Roaming the channels for something, anything, of interest, came across a programme on Sky Arts which was two hours of David Cornwell, otherwise the author, John le Carre.
He was giving a talk about his life and times and writings to an audience at the Royal Festival Hall following the publication of his latest book, "A Legacy Of Spies".
After an hour of his talk, clips of actors talking about their roles in TV and film work of his books was then followed by an interview with John Snow. He has given interviews in the past and there is a good deal of material about on his life and career there were few surprises.
What interested me was the working conditions of the relevant security HQ's, how they were more or less organised and in particular what went down to the archives, all those reports and comments on reports made up and down the layers of management.
Much of the archive is already history, but not one perhaps that anyone living now will have any access to. It is for any future if there are then any historians or any archive left. It is a feature of the past that there has often been intended or accidental destruction of materials of value from their history.
But what history? When le Carre was doing his own scribbling and note taking at work, he was not the only one writing fiction. But he admits that often in his reports he was imaginative rather than factual and sometimes his analysis or opinion was off the cuff rather than thoroughly researched.
The picture above is of the actor, Alec Guinness, who played the fictional George Smiley created by le Carre. But was he "created"? The other man is John Bingham, 7th Baron Clanmorris, 1908-1988, who worked with le Carre who also wrote fiction, thrillers, detective novels and spy novels alongside his reports and is alleged to be the model for Smiley.

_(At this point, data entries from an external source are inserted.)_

P 1.858 9.693 7.626
P -4.616 15.051 7.916
Ba 6.357 6.275 8.504
Ba -0.518 11.426 8.769
Al 9.151 3.988 9.59
P 4.066 4.497 9.711
Al 2.275 9.16 9.901
P 4.564 8.466 10.046
Ba 4.667 11.835 10.12
P 8.016 12.506 10.429
P 1.093 7.159 10.613
P 8.677 5.97 10.795
Al 3.402 6.497 10.825
Ba 7.939 9.061 10.753
Ba 1.179 14.318 10.896
P 1.71 11.144 11.12
Ba 6.295 4.434 12.096

Al in place of one P atom (Al13Ba18P23, charge -2), relaxed in r2SCAN+rVV10:
54
Lattice="0 10.4764 0 -7.1362 5.2382 7.2339 13.2517 0 6.4973" pbc="T T T"
Ba -0.061 0.96 1.78
Ba 4.789 1.378 2.576
P 4.383 4.559 2.59
P -2.531 9.72 2.84
Ba -1.824 6.563 3.027
Al 2.724 9.179 2.986
P 5.026 8.527 3.177
P -1.846 3.232 3.306
P 1.533 7.215 3.66
Al 3.851 6.518 3.833
Ba 1.555 3.874 3.887
Al -3.018 11.76 4.051
P 2.176 11.193 4.192
Ba 6.493 4.093 4.944
Ba -0.253 9.446 5.171
P 10.897 0.718 5.875
Ba 11.471 3.851 6.072
P 4.228 5.949 6.139
Al 9.244 6.507 6.151
P 11.559 7.214 6.325
Ba 4.741 9.135 6.315
P -2.499 11.264 6.316
Ba -2.014 3.919 6.452
Al 2.497 11.768 6.485
Al -4.319 6.565 6.704
P -1.923 7.203 6.7
P 4.812 12.408 6.738
P 8.055 8.503 6.82
Al 10.364 9.175 7.033
P 1.338 3.305 7.165
P 8.65 4.49 7.341
Ba 1.361 6.605 7.335
Ba 8.124 11.804 7.264
Al 3.651 3.953 7.364
Al -3.159 9.224 7.439
Al -5.639 8.596 7.55
P 1.896 9.737 7.608
Ba -5.371 11.886 7.648
P -4.722 14.975 7.917
Ba 6.397 6.301 8.53
Ba -0.438 11.531 8.722
Al 9.122 3.936 9.641
P 4.053 4.503 9.654
Al 2.298 9.171 9.888
Ba 4.598 11.835 9.964
P 4.603 8.501 10.095
P 7.919 12.447 10.414
P 1.112 7.16 10.531
P 8.646 5.917 10.842
Al 3.42 6.513 10.795
Ba 7.977 9.07 10.769
Ba 1.19 14.363 10.875
P 1.729 11.168 11.099
Ba 6.253 14.807 12.069

Al in place of one P atom (Al13Ba18P23, charge -1, atomic moments summing to 0.3 μB), relaxed in r2SCAN+rVV10:
54
Lattice="0 10.4764 0 -7.1362 5.2382 7.2339 13.2517 0 6.4973" pbc="T T T"
Ba -0.091 0.936 1.79
Ba 4.87 1.357 2.632
P 4.314 4.516 2.551
P -2.525 9.721 2.852
Ba -1.839 6.581 3.033
Al 2.724 9.191 2.976
P 5.015 8.502 3.16
P -1.843 3.247 3.298
P 1.518 7.224 3.644
Al 3.815 6.509 3.811
Ba 1.528 3.89 3.968
Al -3.012 11.762 4.04
P 2.173 11.218 4.162
Ba 6.502 4.117 4.933
Ba -0.229 9.439 5.177
P 10.909 0.715 5.879
Ba 11.435 3.856 6.08
P 4.202 5.929 6.109
Al 9.243 6.513 6.166
P 11.563 7.208 6.337
Ba 4.744 9.122 6.31
P -2.475 11.276 6.305
Ba -1.996 3.914 6.465
Al 2.494 11.768 6.476
Al -4.28 6.529 6.654
P -1.911 7.197 6.723
P 4.808 12.412 6.702
P 8.059 8.509 6.848
Al 10.369 9.174 7.04
P 1.323 3.294 7.175
Ba 8.122 11.81 7.248
Al 3.641 3.944 7.355
P 8.636 4.5 7.354
Ba 1.374 6.603 7.39
Al -3.108 9.243 7.395
Al -5.617 8.602 7.513
P 1.912 9.741 7.616
Ba -5.344 11.919 7.659
P -4.727 14.997 7.909
Ba 6.368 6.3 8.527
Ba -0.436 11.509 8.739
Al 9.113 3.933 9.644
P 4.036 4.509 9.642
Al 2.304 9.178 9.908
Ba 4.58 11.84 9.936
P 4.609 8.509 10.111
P 7.926 12.439 10.418
P 1.121 7.169 10.562
P 8.62 5.93 10.835
Al 3.428 6.516 10.805
Ba 7.979 9.074 10.756
Ba 1.202 14.351 10.893
P 1.734 11.178 11.109
Ba 6.229 14.771 12.044

Al in place of one Ba atom (Al13Ba17P24, charge +1), loosely relaxed in r2SCAN+rVV10:
54
Lattice="0 10.4764 0 -7.1362 5.2382 7.2339 13.2517 0 6.4973" pbc="T T T"
P 1.703 9.995 0.852
Al -0.5 10.757 1.267
P 4.324 4.506 2.639
P -2.122 9.862 2.724
Ba 4.963 1.397 2.937
P 4.804 8.494 2.894
Al 2.528 9.204 3.017
Ba -1.857 6.582 3.114
P -1.802 3.315 3.346
Ba 1.423 3.621 3.68
P 1.422 7.166 3.725
Al 3.722 6.484 3.822
Al -2.909 11.824 4.001
P 2.199 11.164 4.249
Ba 6.555 4.242 4.989
Ba -0.209 9.499 5.279
P 11.212 0.679 5.993
P 4.237 6.034 6.134
Al 9.333 6.514 6.136
Ba 4.717 9.174 6.144
Ba 11.639 3.818 6.253
P -2.661 11.183 6.309
P 11.662 7.142 6.374
Al 2.532 11.789 6.511
Ba -2.211 3.92 6.555
P 4.85 12.485 6.647
Al -4.47 6.598 6.763
P 8.173 8.567 6.792
P -2.105 7.162 6.939
Al 10.453 9.1 7.003
P 1.313 3.316 7.09
Ba 8.194 11.858 7.108
Al 3.638 4.003 7.285
P 8.733 4.553 7.373
Ba 1.37 6.613 7.401
P -5.537 8.619 7.391
Al -3.208 9.194 7.591
P 2.003 9.744 7.694
Ba -5.41 11.868 7.778
Ba 6.42 6.396 8.512
Ba -0.445 11.497 8.713
Al 9.139 3.973 9.638
P 4.053 4.55 9.613
Ba 4.606 11.792 9.786
Al 2.403 9.189 9.999
P 4.736 8.567 10.251
P 8.022 12.402 10.28
P 1.28 7.168 10.746
Ba 8.156 9.178 10.74
Ba 1.192 14.332 10.715
Al 3.601 6.551 10.83
P 8.582 5.954 10.94
P 1.775 11.232 11.09
Ba 6.239 14.543 11.799

P in place of one Al atom (Al23Ba36P49, charge +2), relaxed in r2SCAN+rVV10:
108
Lattice="-13.5919 0 0.491 -0.6804 0 13.9767 -6.7959 15.7145 0.2455" pbc="T T T"
P -5.157 8.539 0.363
Ba -5.069 1.364 0.644
P -11.937 13.766 0.595
P -11.938 3.281 0.676
Al -9.62 3.968 0.793
Al -9.622 14.431 0.768
P -4.53 4.523 0.863
Ba -11.901 6.633 0.902
Al -16.437 9.209 1.01
P -11.318 9.758 1.115
Ba -18.676 11.838 1.244
P -18.084 15.049 1.483
Ba -6.892 6.295 1.964
Ba -13.732 1.06 2.234
Ba -13.687 11.527 2.203
P -9.219 4.494 3.094
P -9.261 14.985 3.076
Ba -8.657 1.34 3.212
Al -4.163 3.948 3.161
P -1.848 3.281 3.346
P -16.057 9.765 3.315
Ba -8.708 11.811 3.268
Al -10.942 9.185 3.415
Ba -15.512 6.6 3.523
P -8.631 8.513 3.595
Al -17.674 14.381 3.749
P -5.333 1.937 3.861
P -15.387 13.75 3.892
Al -3.021 1.281 4.039
P -12.108 7.177 4.108
Ba -5.276 9.093 4.144
Ba -12.075 3.927 4.291
Al -9.791 6.512 4.277
P -4.729 5.951 4.364
P -18.891 12.435 4.424
Ba -12.057 14.34 4.403
P -11.508 11.198 4.597
Al -16.572 11.742 4.561
P -11.455 0.759 4.717
Ba -7.147 14.647 5.425
Ba -7.056 4.16 5.461
Ba -13.859 9.403 5.694
P -2.617 0.725 6.351
Ba -2.11 3.876 6.528
P -9.415 5.943 6.586
Al -4.335 6.517 6.661
Ba -8.843 9.108 6.789
P -16.171 11.19 6.848
P -11.088 1.205 6.851
Al -11.11 11.746 6.891
P -8.972 1.872 7.093
P -8.792 12.42 7.076
Ba -15.547 14.292 7.082
P -15.602 7.164 7.331
P -5.483 8.531 7.347
P -12.174 3.042 7.451
P -12.265 13.749 7.61
Ba -5.394 1.325 7.677
Al -9.959 3.978 7.787
P -4.918 4.488 7.846
Al -9.957 14.412 7.791
Ba -12.228 6.615 7.901
Al -16.754 9.177 8.032
Ba -19.014 11.816 8.031
P -11.667 9.722 8.082
P -18.431 15.095 8.221
Ba -7.219 6.314 8.98
Ba -14.042 1.029 9.24
Ba -13.985 11.495 9.227
Al -4.477 3.969 10.146
P -9.628 4.514 10.064
P -9.568 14.983 10.095
P -2.15 3.3 10.302
P -16.376 9.762 10.323
Ba -9.001 11.838 10.276
Ba -8.964 1.414 10.403
Al -11.275 9.194 10.393
Ba -15.799 6.624 10.542
P -8.966 8.528 10.571
Al -18.021 14.506 10.641
P -15.744 13.808 10.766
P -5.634 1.968 10.866
Al -3.322 1.295 11.027
P -12.464 7.199 11.08
Ba -5.589 9.161 11.154
P -19.231 12.524 11.195
P -5.022 5.988 11.339
Al -10.155 6.546 11.262
Ba -12.382 14.35 11.379
Ba -12.399 3.906 11.506
Al -16.936 11.801 11.456
P -11.822 0.752 11.614
P -11.817 11.203 11.592
Ba -7.379 4.243 12.461
Ba -7.36 14.661 12.492
Ba -14.197 9.455 12.709
P -2.922 0.741 13.325
Ba -2.412 3.908 13.508
P -9.777 5.968 13.559
Al -4.657 6.546 13.646
Ba -9.192 9.123 13.758
P -16.598 11.238 13.776
Al -11.43 1.306 13.933
Al -11.439 11.766 13.89
P -9.123 1.978 14.034
Ba -15.984 14.356 13.999
P -9.118 12.435 14.064
P -15.936 7.216 14.311

Relaxed structures from a DFT study of interstitial Co in Si (Fd-3m)

They can include metastable forms and reference structures, such as a clean host or a free molecule. Learned potentials proposed many of the starting structures, and made any amorphous part.

A periodic cell (CoSi256, charge +1, net moment 2 μB), relaxed in DD-r2SCAN (8.5% exact exchange):
257
Lattice="-10.8755 10.8755 10.8755 10.8755 -10.8755 10.8755 10.8755 10.8755 -10.8755" pbc="T T T"
Si 9.515 9.516 -9.516
Si 10.873 8.159 -8.154
Si 8.156 10.876 -8.157
Si 9.515 6.797 -6.797
Si 14.952 6.796 -6.795
Si 6.798 9.516 -6.797
Si 5.439 5.436 -5.436
Si 10.875 5.438 -5.437
Si 8.156 8.156 -5.437
Si 5.44 10.876 -5.437
Si 4.077 4.078 -4.078
Si 9.515 4.079 -4.078
Si 14.953 4.078 -4.078
Si 6.797 6.798 -4.078
Si 12.234 6.798 -4.078
Si 4.08 9.518 -4.078
Si 9.515 9.516 -4.078
Si 6.799 12.235 -4.078
Si 4.08 14.952 -4.078
Si 5.437 2.719 -2.719
Si 10.875 2.719 -2.72
Si 16.312 2.719 -2.719
Si 2.718 5.437 -2.717
Si 8.156 5.438 -2.719
Si 13.592 5.436 -2.72
Si 5.438 8.157 -2.717
Si 10.875 8.156 -2.719
Si 2.718 10.867 -2.71
Si 8.157 10.876 -2.719
Si 5.44 13.594 -2.719
Si 2.728 16.323 -2.725
Si 4.078 1.36 -1.359
Si 14.953 1.359 -1.359
Si 6.796 4.078 -1.36
Si 12.233 4.077 -1.36
Si 4.079 6.796 -1.361
Si 9.515 6.797 -1.359
Si 14.948 6.792 -1.356
Si 1.365 9.509 -1.352
Si 6.797 9.517 -1.36
Si 4.08 12.235 -1.361
Si 1.39 14.985 -1.328
Si -0.001 0 0.001
Si 5.437 -0.001 -0.001
Si 10.874 0.001 -0.002
Si 16.314 0.002 -0.002
Si 2.716 2.717 -0.001
Si 8.157 2.718 -0.002
Si 13.593 2.72 -0.001
Si 0.001 5.437 0
Si 5.438 5.437 -0.001
Si 10.876 5.438 -0.001
Si 2.724 8.151 0.006
Si 8.157 8.159 -0.002
Si 0.008 10.867 0
Si 5.438 10.874 0
Si 2.728 13.588 0.01
Si -0.007 16.323 0.01
Si 4.076 -1.358 1.359
Si 9.516 -1.358 1.357
Si 1.358 1.36 1.36
Si 6.798 1.36 1.357
Si 12.233 1.359 1.357
Si 17.672 1.359 1.36
Si -1.36 4.078 1.359
Si 4.073 4.081 1.355
Si 9.515 4.077 1.357
Si 14.954 4.077 1.359
Si 1.357 6.796 1.361
Si 6.793 6.802 1.355
Si 12.233 6.798 1.359
Si -1.361 9.518 1.362
Si 4.079 9.518 1.361
Si 9.515 9.516 1.36
Si 1.357 12.235 1.362
Si 6.797 12.235 1.359
Si -1.36 14.952 1.362
Si 4.082 14.957 1.365
Si 1.362 17.678 1.365
Si 16.314 -2.718 2.72
Si 2.717 -0.001 2.719
Si 8.147 -0.009 2.719
Si 13.603 0.007 2.709
Si -0.001 2.719 2.719
Si 5.427 2.713 2.709
Si 10.884 2.728 2.719
Si 16.313 2.72 2.719
Si -2.718 5.436 2.721
Si 2.716 5.437 2.72
Si 8.162 5.448 2.709
Si 13.6 5.444 2.713
Si 0 8.157 2.72
Si 5.438 8.158 2.72
Si 10.876 8.158 2.719
Si -2.719 10.876 2.722
Si 2.718 10.874 2.72
Si 8.156 10.876 2.719
Si -0.002 13.594 2.722
Si 5.439 13.593 2.721
Si -2.721 16.313 2.72
Si 2.717 16.312 2.721
Si 12.265 -1.39 4.047
Si 6.765 4.11 4.047
Si 9.516 -4.081 4.08
Si 1.358 -1.358 4.08
Si 6.79 -1.366 4.072
Si -1.36 1.36 4.078
Si 4.075 1.36 4.08
Si 9.515 1.36 4.064
Si 14.956 1.359 4.08
Si -4.078 4.077 4.08
Si 1.357 4.078 4.079
Si 12.241 4.085 4.072
Si -1.36 6.798 4.079
Si 4.073 6.802 4.076
Si 9.515 6.8 4.08
Si -4.079 9.516 4.08
Si 1.358 9.517 4.08
Si 6.796 9.517 4.079
Si -1.36 12.235 4.081
Si 4.077 12.235 4.079
Si -4.078 14.953 4.08
Si 1.359 14.954 4.08
Si 5.437 -5.439 5.437
Si 10.874 -5.44 5.439
Si 2.717 -2.719 5.437
Si 8.147 -2.719 5.429
Si 13.603 -2.729 5.444
Si -0.002 0 5.438
Si 5.437 -0.009 5.429
Si 10.91 -0.035 5.403
Si -2.718 2.719 5.438
Si 2.715 2.718 5.439
Si 13.593 2.728 5.429
Si 8.121 2.754 5.403
Si -5.438 5.438 5.437
Si -0.001 5.438 5.438
Si 5.427 5.448 5.444
Si 10.883 5.438 5.429
Si -2.72 8.156 5.438
Si 2.716 8.159 5.44
Si 8.157 8.159 5.439
Si -5.439 10.876 5.438
Si -0.001 10.876 5.439
Si 5.437 10.876 5.438
Si -2.72 13.594 5.439
Si 2.718 13.594 5.438
Si 6.798 -4.081 6.798
Si 12.233 -4.081 6.797
Si 4.075 -1.358 6.798
Si 9.515 -1.374 6.798
Si 1.356 1.36 6.798
Si 6.781 1.36 6.798
Co 9.515 1.36 6.797
Si 12.249 1.36 6.797
Si -1.36 4.079 6.798
Si 4.075 4.077 6.797
Si 9.515 4.093 6.797
Si -4.079 6.797 6.798
Si 1.358 6.797 6.797
Si 6.798 6.8 6.797
Si 12.233 6.8 6.798
Si -6.798 9.516 6.798
Si -1.36 9.516 6.797
Si 4.078 9.516 6.797
Si 9.515 9.519 6.797
Si -4.08 12.235 6.797
Si 1.359 12.235 6.797
Si 6.796 12.235 6.797
Si 10.875 -8.158 8.157
Si 8.157 -5.44 8.156
Si 5.427 -2.729 8.151
Si 10.884 -2.719 8.166
Si 2.715 0.001 8.156
Si 8.121 -0.035 8.192
Si -0.002 2.719 8.157
Si 5.437 2.728 8.166
Si 10.91 2.754 8.192
Si -2.72 5.438 8.157
Si 2.717 5.438 8.158
Si 8.147 5.438 8.166
Si -5.437 8.158 8.155
Si -0.001 8.156 8.157
Si 5.437 8.158 8.158
Si 10.874 8.159 8.156
Si -8.157 10.876 8.157
Si -2.72 10.876 8.156
Si 2.718 10.876 8.157
Si 8.156 10.877 8.157
Si 9.515 -9.516 9.517
Si 6.796 -6.798 9.516
Si 12.233 -6.798 9.515
Si 9.515 -4.081 9.515
Si 1.357 -1.359 9.516
Si 6.765 -1.391 9.548
Si -1.36 1.36 9.517
Si 4.075 1.359 9.515
Si 9.515 1.36 9.531
Si -4.078 4.078 9.516
Si 1.358 4.077 9.515
Si 6.789 4.085 9.523
Si -6.793 6.802 9.519
Si -1.36 6.798 9.516
Si 4.076 6.798 9.515
Si 9.516 6.8 9.515
Si -9.517 9.517 9.516
Si -4.078 9.517 9.515
Si 1.359 9.516 9.515
Si 6.797 9.517 9.515
Si -1.36 12.235 9.514
Si 8.156 -8.157 10.876
Si 5.438 -5.439 10.875
Si 2.716 -2.718 10.875
Si 8.162 -2.729 10.886
Si -0.001 0 10.876
Si 5.427 0.007 10.886
Si -2.72 2.719 10.876
Si 2.717 2.72 10.876
Si 8.147 2.728 10.876
Si -5.437 5.437 10.875
Si -0.002 5.436 10.874

O -1.229 9.102 13.917
Ti 5.512 10.839 13.922
H 0.322 5.941 13.996
Ti 7.291 8.305 14.048
O 3.584 10.49 13.977
Ti 4.664 5.065 14.114
O -3.802 8.14 14.078
O 3.187 4.072 14.247
O 8.263 2.618 14.3
Ti -2.913 6.44 14.426
O 4.198 6.83 14.43
Ti 7.312 4.27 15.04
O 8.586 5.495 14.954
Ti -0.339 8.239 15.22
O 1.37 9.058 15.188
O 10.725 2.41 15.317
O -1.621 6.888 15.549
H 4.187 2.137 15.604
O 5.835 5.193 15.583
Ti 2.834 9.95 15.561
O 6.676 7.925 15.683
H 1.768 1.492 15.86
H -2.91 10.993 15.932
Ti 9.093 2.08 16.006
S 12.368 0.144 16.126
Ti 4.94 7.326 16.051
H -5.067 10.148 16.082
O 8.822 0.334 16.342
H -0.429 4.534 16.403
O 3.95 8.8 16.407
H 5.417 1.282 16.551
C 4.383 1.634 16.555
O 7.671 3.276 16.629
H 1.375 6.42 16.634
C 3.43 0.461 16.74
C 1.962 0.882 16.745
C -5.464 10.927 16.729
H 1.973 4.143 17.218
S -0.589 9.247 17.282
H 4.282 2.371 17.354
H -0.248 3.076 17.373
C -0.181 4.167 17.402
H 1.746 1.512 17.613
H -2.942 8.799 17.572
C 1.353 6.146 17.701
H -5.608 10.491 17.719
H -2.83 11.192 17.667
O 9.688 2.672 17.778
C 1.206 4.634 17.824
S 4.141 6.004 17.754
H 7.988 0.407 17.925
H -0.95 4.547 18.081
H 0.475 6.638 18.137
H -1.95 7.453 18.125
C -2.043 8.541 18.139
H 10.519 2.431 18.2
Cl 8.345 5.959 18.173
H 2.616 7.815 18.267
C 2.582 6.732 18.383
Hf 8.052 3.698 18.681
H 1.399 4.339 18.861
Cl 7.43 0.892 19.015
H 2.562 6.502 19.451
H -2.168 10.165 19.548
C -2.119 9.07 19.562
Cl 5.927 3.709 19.659
H -4.233 8.726 19.76
H -1.194 8.816 20.091
C -3.317 8.509 20.321
H -3.243 7.418 20.36
Cl 9.404 3.616 20.619
C -3.424 9.074 21.729
H -3.524 10.162 21.71
H -4.286 8.665 22.256
H -2.533 8.836 22.315

A slab (C12Cl3H29HfO72S3Ti36), relaxed in r2SCAN+rVV10 with the first 47 atoms held:
156
Lattice="13 0 0 -6.5 11.2583 0 0 0 27.5" pbc="T T F"
O 7.145 3.862 6
O -3.152 5.491 6.403
O 4.19 3.112 6.476
O 3.922 0.177 6.751
Ti 8.773 4.061 6.781
O -2.293 8.465 6.923
O 9.6 2.466 7.042
Ti 5.65 3.967 7.069
Ti -2.344 6.75 7.476
Ti 3.905 1.723 7.724
O 5.365 5.664 7.66
Ti -2.189 10.043 7.885
O -0.652 6.258 7.987
Ti 9.406 1.253 8.396
O 8.118 4.448 8.43
O 4.618 8.38 8.356
O 4.009 11.092 8.418
O 5.609 2.754 8.466
O 7.615 0.843 8.588
O 2.293 1.978 8.579
O -0.467 9.516 8.633
O -3.709 9.711 8.83
Ti 5.281 6.845 9.042
O 4.681 0.531 9.054
O -3.212 6.684 9.059
O 7.301 7.459 9.077
O 1.489 4.777 9.332
O 6.505 10.214 9.357
Ti 4.756 9.804 9.48
Ti 6.247 1.338 9.596
Ti 8.244 5.801 9.605
Ti 0.101 5.889 9.558
Ti -5.105 9.102 9.731
O 9.809 2.031 9.945
O 3.756 6.204 9.909
Ti 1.299 1.832 10.098
Ti 0.307 9.35 10.187
O 2.165 9.78 10.227
O -0.526 1.768 10.281
O 6.402 5.481 10.282
O 0.693 7.411 10.531
Ti 2.87 4.807 10.566
O -1.097 5.112 10.661
O 4.293 3.589 10.766
O 5.373 8.192 10.752
O -0.17 11.157 10.923
O 1.778 0.325 10.963
O 6.777 2.551 11.139
Ti 10.988 1.433 11.197
O 8.903 5.055 11.164
O 4.372 10.747 11.247
O 1.808 3.089 11.324
O -1.393 8.977 11.253
Ti 5.814 4.236 11.433
O -4.395 8.798 11.447
Ti -2.446 4.966 11.839
Ti 2.668 10.15 11.956
O 1.947 5.518 12.094
O 8.765 0.734 12.232
O 10.665 3.064 12.165
O 4.647 5.581 12.3
Ti 1.524 7.307 12.285
O 3.121 8.154 12.307
Ti -2.816 8.604 12.329
Ti 5.07 7.514 12.364
O 0.924 9.346 12.416
O -2.43 6.779 12.523
Ti -0.72 10.436 12.642
Ti 2.159 0.066 12.726
O -2.681 10.629 12.72
Ti 7.453 1.847 12.797
O 6.771 6.923 13.001
O 11.928 1.204 13.07
Ti 1.873 3.393 13.195
O 6.248 3.903 13.367
O 5.533 8.991 13.404
O 6.261 0.722 13.503
O 2.21 1.646 13.54
O -5.563 10.364 13.707
O -2.125 4.781 13.782
Ti -1.449 3.004 13.864
O 0.273 3.64 13.948
O 0.569 6.879 13.899
O -1.222 9.112 13.925
Ti 5.5 10.825 13.911
H 0.306 5.949 13.995
Ti 7.289 8.296 14.036
O 3.586 10.45 13.963
Ti 4.673 5.05 14.112
O -3.797 8.157 14.068
O 3.196 4.055 14.245
O 8.25 2.601 14.329
Ti -2.892 6.465 14.412
O 4.198 6.802 14.458
O 8.593 5.542 14.923
Ti 7.351 4.29 15.013
Ti -0.334 8.256 15.235
O 1.376 9.047 15.199
O 10.725 2.468 15.367
O 5.854 5.163 15.573
O -1.615 6.899 15.556
Ti 2.848 9.932 15.567
H 4.187 2.101 15.665
O 6.667 7.924 15.67
H 1.754 1.446 15.831
Ti 9.098 2.064 16.029
S 12.326 0.111 16.124
Ti 4.951 7.301 16.075
H -5.096 10.133 16.093
H -2.902 10.982 16.081
O 8.851 0.33 16.262
H -0.362 4.652 16.355
O 3.947 8.758 16.431
O 7.796 3.401 16.644
C 4.32 1.665 16.66
H 1.478 6.483 16.713
C -5.503 10.911 16.734
C 3.378 0.481 16.846
C 1.907 0.877 16.75
H 5.359 1.344 16.762
H -0.229 3.137 17.245
H 2.022 4.159 17.16
C -0.132 4.223 17.333
S -0.598 9.254 17.301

Even where his reports were honest, they might contain material from others which was uncertain, theoretical or guesswork. So how much of it is "real" history and how much just a pile of documents from the last which tell us little more? Yet this was a part of government that was supposed to be critical, albeit small, but with substantial importance for policy and action.
If around the desks of the higher echelons of the civil service there were others writing fiction or making it up as they went along and if the evidence is thin or unconvincing soup it up to get the decision you would like or some friends would want?
From Westminster move around The City of London and the major corporations where you would expect perhaps tighter control and detailed study, if only because big money is involved. In recent years it seems to be no better. They are not interested in future history. They have very different priorities.
It was Henry Ford, 1863-1947, who said "History is bunk" and now we have John le Carre, or rather David Cornwell, to prove it.